Over the last 8 seasons (including every one of them--not just 2005 and 2008) Baseball Prospectus underestimates the Sox by an average of 7 wins. 8 seasons is a sizable chunk to be that wrong about, and 7 wins is, coincidentally, the difference between the 2012 projection of 78-84 and the actual record of 85-77. It took the Sox taking everyone by surprise last year and leading the division for most of the summer to even reach the average amount that BP is wrong by. The system does not take intangibles into account at all--as evidenced by the 82-80 projection the year after a 99-win championship season. Like clockwork, the Sox outpaced the 2006 projection by 8 games. You didn't have to look far to find other publications picking the Sox to win at least 90 games in 2006--that's because most other projections take such intangibles into account--and guess what? Intangibles apparently matter, because the majority was right that year, and BP was as wrong as ever.
Quote:
Originally Posted by doublem23 View Post

Well first off, anyone who understands Stats 101 knows that even good models turn out bad results from time to time.

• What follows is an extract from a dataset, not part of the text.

r2SCAN+D3(BJ) predicts that a neutral S vacancy (site 5 of 10) in TaMo4S10 (Cm) (30-atom cell) has a mean outward NN displacement Δr around the defect of 0.046 Å and a maximum host-atom displacement of 0.109 Å. DFT (r2SCAN) predicts that a neutral Y vacancy (next to 4 Pt and 8 Si) in Y2PtSi3 (Fmmm) (24-atom cell) has a mean outward NN displacement Δr around the defect of -0.014 Å and a maximum host-atom displacement of 0.066 Å. hybrid DFT (HSE06) predicts that the Al_Sb⁰ defect in Al₆P₂As₃Sb (Pm) (72-atom supercell) has a mean outward NN displacement Δr around the defect of -0.072 Å and a maximum host-atom displacement of 0.402 Å. DFT (r2SCAN) gives a neutral Mo-on-Rh antisite in Mo2IrRh (Pmm2) (32-atom cell) a mean outward NN displacement Δr around the defect of 0.016 Å and a maximum host-atom displacement of 0.041 Å. DFT (r2SCAN) predicts that the V_Ge⁰ defect (9-fold site) in Ti₅Ge₃ (Fmmm) (32-atom supercell) has a mean outward NN displacement Δr around the defect of -0.002 Å and a maximum host-atom displacement of 0.116 Å. DFT (r2SCAN) predicts that the V_Br⁰ defect (5-fold site) in RbCu₂Br₃ (Cmcm) (24-atom supercell) has a mean outward NN displacement Δr around the defect of -0.245 Å and a maximum host-atom displacement of 0.741 Å. DFT (r2SCAN) gives the V_Ru⁰ defect in RuCo₂NiAl₄ (P4/mmm) (32-atom supercell) a mean outward NN displacement Δr around the defect of -0.063 Å and a maximum host-atom displacement of 0.066 Å. DFT (PBEsol) predicts that the V_Nb⁰ defect in TiNbMo₂N₄ (P6̄m2) (32-atom supercell) has a mean outward NN displacement Δr around the defect of 0.078 Å and a maximum host-atom displacement of 0.137 Å. DFT (r2SCAN) predicts that a neutral K vacancy in K2CuP (Cmcm) (32-atom cell) has a mean outward NN displacement Δr around the defect of -0.066 Å and a maximum host-atom displacement of 0.589 Å. DFT (r2SCAN) gives the V_Sc⁰ defect (6-fold site) in Sc₄C₂F (R3̄m) (28-atom supercell) a mean outward NN displacement Δr around the defect of 0.170 Å and a maximum host-atom displacement of 0.208 Å. hybrid DFT (HSE06) gives a neutral Te-on-Zn antisite (site 4 of 6) in Zn6S3Se2Te (P3m1) (36-atom cell) a mean outward NN displacement Δr around the defect of 0.310 Å and a maximum host-atom displacement of 0.476 Å. r2SCAN+D3(BJ) predicts that the V_Se⁰ defect (site 3 of 5) in TaSn₂SSe₅ (Cm) (27-atom supercell) has a mean outward NN displacement Δr around the defect of 0.110 Å and a maximum host-atom displacement of 0.305 Å. DFT (PBEsol) gives the Al_In⁰ defect in LaInAl (P6̄m2) (36-atom supercell) (remark: doubtful: the cell's symmetry or starting geometry may have kept it from a lower structure) a mean outward NN displacement Δr around the defect of -0.063 Å and a maximum host-atom displacement of 0.077 Å. DFT (r2SCAN) gives the V_Ag⁰ defect in AgRhF₄ (C2/c) (24-atom supercell) a mean outward NN displacement Δr around the defect of 0.025 Å and a maximum host-atom displacement of 0.223 Å. hybrid DFT (HSE06) predicts that the V_Sn⁰ defect (4-fold site) in SnZnO₂ (P1̄) (32-atom supercell) has a mean outward NN displacement Δr around the defect of 0.260 Å and a maximum host-atom displacement of 0.755 Å. DFT (r2SCAN) predicts that the Cr_Co⁰ defect in CrCo₄ (C2/m) (30-atom supercell) (remark: doubtful: the cells may be in different spin or electronic states, so their differences needn't come from the stated change) has a mean outward NN displacement Δr around the defect of 0.029 Å and a maximum host-atom displacement of 0.054 Å.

6 years out of 8 is not "from time to time"-- it's 75% of the time.
www.chicagotribune.com/sports/baseball/whitesox/chi-chicago-white-sox-baseball-prospectus-20130211,0,7279767.story

My final argument is this: when numbers are blindly used as the only basis for prediction, the prediction will very often fail. Here's a simplistic analogy: If you roll a die 1000 times and take the average of all the values that come up, you will get something close to 3.5. Yet only an idiot would actually believe that this means that 3.5 was the most likely number to come up on the next roll, because he would be failing to account for other factors, such as the fact that 3.5 is not a number that appears on any side of a die. Similarly, someone who believes a 162-game baseball season can be reasonably predicted just by looking at numbers--and actually makes important decisions that are based on those projections--is just as big a fool.